Theory behind multiplying two numbers without operands

Question

I have been reading a Elements of Programming Interview and am struggling to understand the passage below:

"The algorithm taught in grade-school for decimal multiplication does not use repeated addition- it uses shift and add to achieve a much better time complexity. We can do the same with binary numbers- to multiply x and y we initialize the result to 0 and iterate through the bits of x, adding (2^k)y to the result if the kth bit of x is 1.

The value (2^k)y can be computed by left-shifting y by k. Since we cannot use add directly, we must implement it. We can apply the grade-school algorithm for addition to the binary case, i.e, compute the sum bit-by-bit and "rippling" the carry along.

As an example, we show how to multiply 13 = (1101) and 9 = (1001) using the algorithm described above. In the first iteration, since the LSB of 13 is 1, we set the result to (1001). The second bit of (1101) is 0, so we move on the third bit. The bit is 1, so we shift (1001) to the left by 2 to obtain (1001001), which we add to (1001) to get (101101). The forth and final bit of (1101) is 1, so we shift (1001) to the left by 3 to obtain (1001000), which we add to (101101) to get (1110101) = 117.

My Questions are:

1. What is the overall idea behind this, how is it a "bit-by-bit" addition
2. where does (2^k)y come from
3. what does it mean by "left-shifting y by k"
4. In the example, why do we set result to (1001) just because the LSB of 13 is 1?

Answer 1

The algorithm relies on the way numbers are coded in binary.

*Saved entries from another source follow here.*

DFT results

Sc₂TiSnC (P4/mmm) by r2SCAN => Re ε_r at 633 nm wavelength 9.4, absorptive part ε_2 of the complex permittivity for 633 nm light 19
Zr₃Ni₂AuAl₃ (P6̄2m) by r2SCAN => Re ε_r at 633 nm wavelength 2.8, absorptive part ε_2 of the complex permittivity for 633 nm light 24
Fe2AlGe (Fm-3m) by r2SCAN => Re ε_r at 633 nm wavelength 8.4, absorptive part ε_2 of the complex permittivity for 633 nm light 23
CaYPd₅P₂ (P4/mmm) by r2SCAN => Re ε_r at 633 nm wavelength -5.2, absorptive part ε_2 of the complex permittivity for 633 nm light 23
YMg₄ (I4/m) by r2SCAN => Re ε_r at 633 nm wavelength -6.6, absorptive part ε_2 of the complex permittivity for 633 nm light 18
TaWAl₂ (Pm) by r2SCAN => Re ε_r at 633 nm wavelength 8.9, absorptive part ε_2 of the complex permittivity for 633 nm light 24
ScMgAu2Si2 (P-6m2) by r2SCAN => Re ε_r at 633 nm wavelength 12, absorptive part ε_2 of the complex permittivity for 633 nm light 19
LaAg₄ZnAl₂ (R3̄m) by r2SCAN => Re ε_r at 633 nm wavelength -6.7, absorptive part ε_2 of the complex permittivity for 633 nm light 13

Let A be an unsigned number. A is coded by a set of bits a_n-1a_n-2...a₀ in such a way that A=∑_i=0^n-1a_i×2ⁱ

Now, assume you have two numbers A and B coded in binary and you wand to compute A×B

B×A=B×∑_i=0^n-1a_i×2ⁱ
=∑_i=0^n-1B×a_i×2ⁱ

a_i is equal to 0 or 1. If a_i=0, the sum will not be modified. If a_i=1, we need to add B×a_i
So, we can simply deduce the multiplication algorithm

result=0
for i in 0 to n-1
  if a[i]=1 // assumes a[i] is the ith bit
    result = result + B * 2^i
  end
end

What is the overall idea behind this, how is it a "bit-by-bit" addition

It is just an application of the previous method where you process successively every bit of the multiplicator

where does (2^k)y come from

As mentioned above from the way binary numbers are coded. If ith bit is set, then there is a 2ⁱ in the decomposition of the number.

what does it mean by "left-shifting y by k"

Left shift means "pushing" the bits leftwards and filling the "holes" with zeroes. Hence if number is 1101 and it is left shifted by three, it becomes 1101000.
This is the way to multiply the number by 2ⁱ (just as when "left shifting" by 2 a decimal number and putting zeroes at the right places is the way to multiply by 100=10²)

In the example, why do we set result to (1001) just because the LSB of 13 is 1?

Because there is a 1 at right most position, that corresponds to 2⁰. So we left shift by 0 and add it to the result that is initialized to 0.